|Abstract Title:||Themis: batch pre-processing for ultrahigh resolution petroleomics data|
|Session Choice:||Analytical Techniques: Mass Spectrometry|
|Presenter Name:||Mr Remy Gavard|
|Co-authors:||Dr Mark Barrow|
Dr David Rossell
Dr Simon Spencer
|Company/Organisation:||University of Warwick|
Abstract Information :
Using Fourier transform ion cyclotron resonance mass spectrometry (FTICR MS),
scientists are able to determine an unprecedented number of components in crude
oil. The statistical tools required to analyse the mass spectra struggle to keep pace
with advancing instrument capabilities and increasing quantities of data. Today, most
ultrahigh resolution analyses for petroleum samples are based on very limited
numbers of mass spectra per sample. Today, as researchers often base findings on
single experiments with labour-heavy approaches, it can be challenging to monitor
repeatability and differentiate between noise and true signals. As a result, mistakes
and false positive findings can be common. One of the difficulties faced is the
reliable differentiation of reliable peaks from noise; if selecting peaks by signal-tonoise
ratio alone, it is common that genuine peaks can be removed if the threshold is
too high, or that noise peaks result in false positives if the threshold is set too low.
At first glance, false positive peaks often appear in a single mass spectrum while reliable peaks will appear in multiple (if not all) samples. By combining information across datasets, we can get more reliable information with a smaller margin for error. We present a new algorithm developed in R, named Themis, to jointly pre-process replicate measurements of a complex sample. This improves consistency as a preliminary step to assigning chemical compositions, and the algorithm has a quality control criterion. Through the use of peak alignment and an adaptive mixture modelbased strategy, it is possible to distinguish true peaks from noise.

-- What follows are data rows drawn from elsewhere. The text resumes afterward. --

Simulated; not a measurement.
{"material": "amorphous Al₀.₈Ti₀.₂O₁.₆ on monolayer MoSe₂", "family": "amorphous insulators on monolayer channels", "design": {"channel": "MoSe2", "host": "Al", "guest": "Ti", "share": 0.2, "nitrogen": 0}, "what": "one periodic stack of amorphous Al₀.₈Ti₀.₂O₁.₆ and monolayer MoSe₂, with two interfaces", "formula": "Al44Mo12Ti11H8O92Se24", "method": "A stack is periodic, with one perfect trigonal prismatic sheet of 12 formula units between the two faces of a film of the insulator. The film was melted and quenched alone by the learned potential PET-MAD, with every mass set to 25 u, and four hydrogens on each face, which extra anions balance (two H₂O in an oxide). Restraints kept it within 21 Å, the anions apart, and each hydrogen on an anion near its face. That potential, with D3's dispersion, laid the sheet on the film and set the stack's height. Then r²SCAN+rVV10 relaxed its atoms for up to about eight steps at Γ, and r²SCAN at one other k-point lined up the sheet and the film's middle by the potentials at their atoms. The insulator's edges are medians over 6 cells of the glass alone, which PET-MAD quenched and r²SCAN relaxed. They are from PBE0 with 1/ε∞ of exact exchange, in one snapshot of PET-MAD's zero-point and 300 K vibrations. The sheet is cut from the 2H crystal, as r²SCAN+rVV10 relaxes that. Its edges are the free sheet's in HSE06, each moved as spin–orbit coupling moves r²SCAN's. The code is our DFT code, but for the crystal, the spin–orbit shifts and the glass's ε∞, which are VASP's.", "check_against_measurements": {"summary": "This method failed its check, against 20 barriers for holes by photoemission on MoS₂ and WS₂ of one or more layers. A change of insulator was 1.31 eV off (root mean square), where 0.5 was allowed and predicting no change gives 1.28. The values were 1.0 eV off, and the worst, one each of TiO₂ and ZnO, 2.5 eV. Three changes of channel on silica were 0.95 eV off, against 0.57. Six conduction edges by internal photoemission were from 0.4 eV too low to 1.4 eV too high. These figures are from before hydrogen was tethered to the anions in the melt. The channel's gap, which the barrier for electrons subtracts, is unchecked, as are the density, the permittivity and the bonds.", "properties": {}}, "caveats": ["The barriers rest on the dipoles of the film's faces, which the potential and the assumed amount of hydrogen set, and the standard errors leave that out. The potential feels no long-range field, and nothing keeps a film unpolarised. So a stack's barriers are for the film's middle, between faces whose own can differ by 2 eV. An insulator that is grown on a sheet may meet it quite differently, and its screening of the sheet's gap isn't included.", "A stack has a gap if r²SCAN gives it over 0.3 eV at its one k-point. The others are averaged in, and the mean is unsound if they are the majority.", "By our own rule, a cell is partly crystallised if its cations' strongest Bragg peak is over half a perfect crystal's. Glassy ones have 0.15 to 0.4 of it, and some lie between.", "The hybrid's gaps of these glasses can miss those of real films by about 2 eV either way. Silica's is 9.9 eV against a measured 8.9 (Afanas'ev and Stesmans, 2000).", "The quick quench leaves defects in some films, such as molecules of water, or silicon with under four anions."], "this_stack": {"electron_barrier_ev": 0.9, "hole_barrier_ev": 3.61, "r2scan_gap_at_one_k_point_ev": 1.206}, "mean_of_all_stacks": {"electron_barrier_ev": 1.258, "hole_barrier_ev": 3.256, "percent_with_a_gap": 100.0}, "partly_crystallised": false, "strongest_bragg_peak_of_the_cations": 0.18, "closest_pair_across_without_hydrogen": {"atoms": "Se–O", "angstrom": 2.9}, "hydrogens_on_no_anion": 0, "oxygens_with_two_or_more_hydrogens": 0, "quench_ps": 13.8, "structure_from_learned_potential": {"lattice_angstrom": [[11.46, 0.0, 0.0], [-5.73, 9.924, 0.0], [0.0, 0.0, 26.574]], "sites_fractional": [["Mo", 0.1589, 0.6548, 0.0608], ["Se", 0.8247, 0.3187, 0.0001], ["Se", 0.8255, 0.3216, 0.1238], ["Mo", 0.3255, 0.9883, 0.0605], ["Se", 0.9926, 0.6529, 0.998], ["Se", 0.9926, 0.6558, 0.1227], ["Mo", 0.1596, 0.1548, 0.0603], ["Se", 0.8258, 0.822, 0.9976], ["Se", 0.8286, 0.8208, 0.1212], ["Mo", 0.3263, 0.4883, 0.061], ["Se", 0.9924, 0.1551, 0.9984], ["Se", 0.9926, 0.1537, 0.1234], ["Mo", 0.491, 0.8204, 0.0613], ["Se", 0.1584, 0.4871, 0.999], ["Se", 0.1595, 0.4884, 0.1231], ["Mo", 0.4921, 0.3212, 0.0607], ["Se", 0.16, 0.9891, 0.9975], ["Se", 0.1585, 0.9878, 0.1224], ["Mo", 0.6597, 0.6547, 0.0603], ["Se", 0.3262, 0.3228, 0.9986], ["Se", 0.3256, 0.3212, 0.123], ["Mo", 0.8261, 0.9881, 0.0608], ["Se", 0.4921, 0.6548, 0.9983], ["Se", 0.4937, 0.6548, 0.1231], ["Mo", 0.6574, 0.155, 0.0616], ["Se", 0.3255, 0.8209, 0.9984], ["Se", 0.325, 0.8216, 0.1232], ["Mo", 0.8261, 0.4877, 0.061], ["Se", 0.4923, 0.1549, 0.9984], ["Se", 0.4905, 0.1547, 0.1234], ["Mo", 0.9941, 0.8213, 0.0594], ["Se", 0.6597, 0.4877, 0.9984], ["Se", 0.6592, 0.4885, 0.123], ["Mo", 0.9921, 0.3206, 0.0615], ["Se", 0.6575, 0.9876, 0.0001], ["Se", 0.6583, 0.9887, 0.1224], ["O", 0.449, 0.4829, 0.4972], ["O", 0.5067, 0.2743, 0.5119], ["O", 0.6958, 0.2625, 0.8371], ["O", 0.2534, 0.1768, 0.8909], ["O", 0.9496, 0.8192, 0.3551], ["Al", 0.329, 0.6694, 0.6119], ["O", 0.6938, 0.0109, 0.8869], ["Al", 0.5189, 0.8164, 0.8076], ["O", 0.3919, 0.6972, 0.8432], ["O", 0.2095, 0.3073, 0.6563], ["Ti", 0.6703, 0.9792, 0.3389], ["Al", 0.0048, 0.4957, 0.5899], ["Al", 0.3857, 0.6366, 0.7238], ["O", 0.1229, 0.1761, 0.8036], ["O", 0.081, 0.117, 0.423], ["O", 0.5649, 0.1118, 0.4402], ["Al", 0.1064, 0.5693, 0.3982], ["O", 0.5777, 0.5717, 0.6401], ["Al", 0.8083, 0.8391, 0.367], ["O", 0.4368, 0.6809, 0.4528], ["O", 0.3838, 0.3941, 0.5839], ["O", 0.7802, 0.1575, 0.3608], ["O", 0.2378, 0.577, 0.7598], ["O", 0.5276, 0.6277, 0.2756], ["O", 0.5636, 0.9933, 0.8017], ["O", 0.672, 0.4467, 0.7673], ["O", 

{"agree": 4, "disagree": 4, "too_close_to_tell": 2}}, "HSE06-D3(BJ) against r²SCAN+rVV10": {"on_each_member's_sign": {"agree": 2, "disagree": 2, "too_close_to_tell": 1}, "on_each_pair's_order": {"agree": 8, "disagree": 0, "too_close_to_tell": 2}, "mean_difference": 0.23, "mean_absolute_difference_as_percent_of_the_mean_size": 205.4, "mean_absolute_difference_in_changes_between_members_as_percent_of_their_mean_size": 39.2}, "rev-vdW-DF2 against r²SCAN+rVV10": {"on_each_member's_sign": {"agree": 2, "disagree": 0, "too_close_to_tell": 3}, "on_each_pair's_order": {"agree": 8, "disagree": 0, "too_close_to_tell": 2}, "mean_difference": 0.102, "mean_absolute_difference_as_percent_of_the_mean_size": 91.1, "mean_absolute_difference_in_changes_between_members_as_percent_of_their_mean_size": 13.4}, "CCSD(T) on a cluster against r²SCAN+rVV10": {"on_each_member's_sign": {"agree": 3, "disagree": 1, "too_close_to_tell": 1}, "on_each_pair's_order": {"agree": 8, "disagree": 0, "too_close_to_tell": 2}, "mean_difference": 0.06, "mean_absolute_difference_as_percent_of_the_mean_size": 64.3, "mean_absolute_difference_in_changes_between_members_as_percent_of_their_mean_size": 49.5}, "RPBE against r²SCAN+rVV10": {"on_each_member's_sign": {"agree": 3, "disagree": 1, "too_close_to_tell": 1}, "on_each_pair's_order": {"agree": 4, "disagree": 2, "too_close_to_tell": 4}, "mean_difference": -0.292, "mean_absolute_difference_as_percent_of_the_mean_size": 260.7, "mean_absolute_difference_in_changes_between_members_as_percent_of_their_mean_size": 53.6}, "ωB97M-V on a cluster against r²SCAN+rVV10": {"on_each_member's_sign": {"agree": 3, "disagree": 0, "too_close_to_tell": 2}, "on_each_pair's_order": {"agree": 8, "disagree": 0, "too_close_to_tell": 2}, "mean_difference": 0.054, "mean_absolute_difference_as_percent_of_the_mean_size": 48.2, "mean_absolute_difference_in_changes_between_members_as_percent_of_their_mean_size": 22.7}}}]}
0.1471, 0.8468], ["O", 0.406, 0.0589, 0.841], ["O", 0.7764, 0.6447, 0.9033], ["O", 0.4741, 0.2015, 0.9073], ["O", 0.0293, 0.8306, 0.9137], ["Ti", 0.1825, 0.0053, 0.9351], ["O", 0.0825, 0.9326, 0.7552], ["Ti", 0.7945, 0.5734, 0.7047], ["O", 0.5033, 0.628, 0.903], ["O", 0.5403, 0.9045, 0.9134], ["O", 0.3225, 0.156, 0.962], ["Ti", 0.8968, 0.8228, 0.8751]]}, "definitions": "The barrier for holes is the channel's valence edge less the insulator's, and that for electrons is the insulator's conduction edge less the channel's. By our own rule, the glass's valence edge passes over one filled level for every 20 anions, which in oxides usually puts it 0.2 to 0.7 eV under the highest, and with nitrogen can put it further. Its conduction edge passes over up to as many empty levels that are spread over fewer than ten atoms.", "run_times": ["r²SCAN and HSE06 on the channel's crystal (8 atoms): 8 s on 16 vCPUs (Intel Xeon).", "melt, quench and vibrations of the glass with PET-MAD, 6 runs (97 atoms): 1,514 to 4,468 s each on 4 vCPUs (AMD EPYC).", "r²SCAN relaxation of the glass in the DFT code, 6 runs (97 atoms): 209 to 408 s each on 16 vCPUs (AMD EPYC).", "levels of the glass in the DFT code, once with HSE06 and twice with dielectric-dependent PBE0, 6 runs (97 atoms): 216 to 552 s each on 16 vCPUs (AMD EPYC, Intel Xeon).", "melt and quench of the insulator on the channel with PET-MAD, 10 runs (274 atoms): 628 to 1,758 s each on 16 vCPUs (AMD EPYC, Intel Xeon).", "r²SCAN relaxation of the stack in the DFT code, 10 runs (370 atoms): 175 to 387 s each on 16 vCPUs (AMD EPYC, Intel Xeon)."]}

We applied Themis to a variety of crude oils and naphthenic acid samples. These results demonstrated a more effective removal of noise-related peaks and the preservation and improvement of the chemical composition profile. Applied to the NIST crude oil sample, the use of Themis resulted in a decrease from more than 16000 peaks to 2260 peaks but didn't changed the compositional assignment of the high intensity N1 class and the root mean square (RMS) improved from 0.24 ppm to 0.22 pm. The low intensity NS class saw an improvement in its compositional assignment with well distributed series, removal of isolated assignments and a reduction of the RMS from 0.38 ppm to 0.21 ppm.

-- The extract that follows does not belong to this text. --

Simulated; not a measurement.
{"title": "AsH₂* + H* → AsH* + H₂(g), at the two atoms of one dimer (Si–AsH₂ and Si–H) on otherwise H-covered Si(001)-2×1", "sort": "elimination from an adsorbed fragment", "process": "epitaxy on Si from the vapour, or its doping, pretreatment or contamination", "equation": "AsH₂* + H* → AsH* + H₂(g)", "surface": "H-covered Si(001)-2×1: rows of dimers, eight to a cell. Each dangling bond bears H, except at the reacting site. The site is the two atoms of one dimer (Si and Si), of which the first bears AsH₂ and the second H. In the equation, * marks a group on the surface.", "series": [{"series": "elimination from an adsorbed fragment, as the reaction changes (crystal: Si; face: (001)-2×1; cover of the other sites: H; site: the two atoms of one dimer)", "what_changes": "the reaction", "here": "AsH₂* + H* → AsH* + H₂(g), at the two atoms of one dimer (Si–AsH₂ and Si–H)"}, {"series": "elimination from an adsorbed fragment, as the crystal changes (reaction: AsH₂* + H* → AsH* + H₂(g); face: (001)-2×1; cover of the other sites: H; site: the two atoms of one dimer)", "what_changes": "the crystal", "here": "Si, at the two atoms of one dimer (Si–AsH₂ and Si–H)"}, {"series": "elimination from an adsorbed fragment, as the face changes (reaction: AsH₂* + H* → AsH* + H₂(g); crystal: Si; cover of the other sites: H)", "what_changes": "the face", "here": "(001)-2×1, at the two atoms of one dimer (Si–AsH₂ and Si–H)"}, {"series": "elimination from an adsorbed fragment, as the site changes (reaction: AsH₂* + H* → AsH* + H₂(g); crystal: Si; face: (001)-2×1; cover of the other sites: H)", "what_changes": "the site", "here": "at the two atoms of one dimer (Si–AsH₂ and Si–H)"}, {"series": "elimination from an adsorbed fragment, as the site's atoms change (reaction: AsH₂* + H* → AsH* + H₂(g); crystal: Si; face: (001)-2×1; cover of the other sites: H; site: the two atoms of one dimer)", "what_changes": "the site's atoms", "here": "at the two atoms of one dimer (Si–AsH₂ and Si–H)"}], "method": {"slab": "The slab has 7 atomic layers, and was built at the bulk's r²SCAN+rVV10 lattice constants. Its lowest two layers are held, as is the underside's ending of H. The top's reconstruction and cover were chosen, and weren't tested against others. For this record DFT relaxed all but the 64 held atoms of the slab's 162 (Si₁₁₂AsH₄₉), in a periodic cell of 15.37 by 15.37 Å at 90° (2.36 nm²) that is 25 Å high.", "dft": "Plane-wave PAW DFT in our DFT code, with a cutoff of 510 eV (around which the plane waves fade out), the single k-point (0.25, 0.25), Gaussian smearing of 0.02 eV and a dipole correction. Each gas is one molecule in a box, at the same cutoff. Structures were converged on r²SCAN+rVV10's own forces, to 0.03 eV/Å unless a doubt says otherwise, by our optimiser, in which a learned potential only chooses the next point. Each energy is then a single point with a search for lower electronic states, magnetic ones included. The values in HSE06-D3(BJ), rev-vdW-DF2 and RPBE are such single points on r²SCAN+rVV10's structures, and not those methods' own minima or saddles. RPBE has no dispersion term, so can put a state that dispersion binds, as it does a large adsorbed molecule, far too high.", "search": "Paths were searched with the potential PET-MAD (PET-MAD-S 1.6, learned from r²SCAN without spin), with D3(BJ) added. From 4 choices of reacting atoms it relaxed 97 poses with the bonds half made, tried to climb from 5 of them to saddles, and drove the bonds from 10 other starts, and found 13 paths, repeats included. The choices were of these sorts: the group's H leaves with the other site's H; the group's H leaves with the other site's H, and its As atom bonds to that site. 2 of the lowest paths were then tried in DFT. The record gives one that runs downhill from the gas if there is one, and otherwise the lowest, preferring those without side reactions. Each saddle has a negative curvature in DFT, and was followed down on both sides. A lower path, or another reaction altogether, may exist.", "clusters": "A value “on a cluster” is the slab's in HSE06-D3(BJ), plus the named method's less HSE06-D3(BJ)'s on H11AsSi4, which is cut from each structure around the reacting atoms, with H on its 8 cut bonds. A gas is its own cluster. Those runs are our DFT code's, all-electron and scalar-relativistic, with the functionals in x2c-TZVPPall with added diffuse functions, and with no counterpoise correction. CCSD(T) is on restricted Hartree–Fock orbitals, with a frozen core and frozen natural orbitals, in x2c-TZVPPall, and MP2 adds the step to x2c-QZVPPall with diffuse functions, without extrapolating. Whatever the cluster leaves out, such as most of a molecule's binding by dispersion, stays the hybrid's. As a test of the cut, the change from r²SCAN+rVV10 to HSE06-D3(BJ) in the barrier differs by 0.03 eV between cluster and slab, or 1% of that value.", "zero_point_terms": "They are harmonic, from the vibrations of 8 atoms at and around the reacting bonds, with all the others held.", "warnings": "The optimiser's points go through the program's interface for dynamics, which can warn of a trajectory's energy whenever the search jumps to an unrelated structure. A real change of electronic state at a given structure shows against its single point, and is then listed as a doubt."}, "known_errors": ["This sort of step hasn't been checked against measurements. Where 19 of our saddles' energies from the gas were set against experiments, mostly for small molecules on silicon and metals, r²SCAN+rVV10 was off by 0.38 eV on average (76% of their mean size), and too low in 18. On the same structures the error was 0.30 eV (59%) in rev-vdW-DF2, 0.28 eV (56%) in RPBE.", "In 94 random steps of this kind, a second search with two to four times the tries found a path more than 0.1 eV lower, or one with no barrier, in 6, where barriers averaged 1.0 eV. Six slower ones hadn't ended, and neither search can find a mechanism that wasn't among its routes.", "On our structures, mostly of non-metals, VASP's single points repeated 133 of r²SCAN+rVV10's barriers to 0.008 eV on average (1% of their mean size), and 159 reaction energies to 0.012 eV (1%). A finer k-mesh moved such values by under 0.01 eV on average (under 1%), and by 0.17 eV at most.", "Energies are electronic ones, extrapolated to no smearing, with no zero-point, thermal or entropy terms and no spin–orbit coupling. They hold for this slab and coverage, and the slab's size wasn't varied for this case."], "doubts": ["Some of these results are doubtful; see the notes after them."], "reacting_bonds": {"site_and_mechanism": "the group's H leaves with the other site's H, and its As atom bonds to that site", "bonds_to_form": ["H161–H159", "As160–Si12"], "bonds_to_break": ["As160–H161", "Si12–H159"]}, "outcome": "One saddle was found on the path.", "values": [{"quantity": "barrier", "definition": "The energy of the saddle less that of the surface before the step.", "eV": {"r²SCAN+rVV10": 2.49, "CCSD(T) on a cluster": 2.61, "HSE06-D3(BJ)": 2.51, "rev-vdW-DF2": 2.25, "RPBE": 2.28, "ωB97M-V on a cluster": 2.53}, "agreement": "The slab's 3 methods with dispersion span 0.26 eV, or 10% of r²SCAN+rVV10's value.", "zero_point_term_to_add_eV": {"r²SCAN+rVV10": -0.11}}, {"quantity": "reverse barrier", "definition": "The energy of the saddle less that of the path's end.", "eV": {"r²SCAN+rVV10": 1.62, "CCSD(T) on a cluster": 1.67, "HSE06-D3(BJ)": 1.6, "rev-vdW-DF2": 1.47, "RPBE": 1.44, "ωB97M-V on a cluster": 1.53}, "agreement": "The slab's 3 methods with dispersion span 0.15 eV, or 9% of r²SCAN+rVV10's value.", "zero_point_term_to_add_eV": {"r²SCAN+rVV10": -0.03}}, {"quantity": "reaction energy", "definition": "The energy of the products apart less that of the surface before the step. It's negative where the step releases energy. The surface after was relaxed from this path's end, and may not be in its lowest form.", "eV": {"r²SCAN+rVV10": 0.93, "CCSD(T) on a cluster": 1.02, "HSE06-D3(BJ)": 1.0, "rev-vdW-DF2": 0.85, "RPBE": 0.78, "ωB97M-V on a cluster": 1.08}, "agreement": "The slab's 3 methods with dispersion agree on the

Themis, therefore, affords greater success with the assignment of chemical compositions to low-intensity peaks using petroleomics software. In addition, improved monitoring of data quality and handling of replicate datasets will allow researchers to increase processing of larger numbers of samples with greater confidence. The algorithm will soon be made available for academic use via a web server.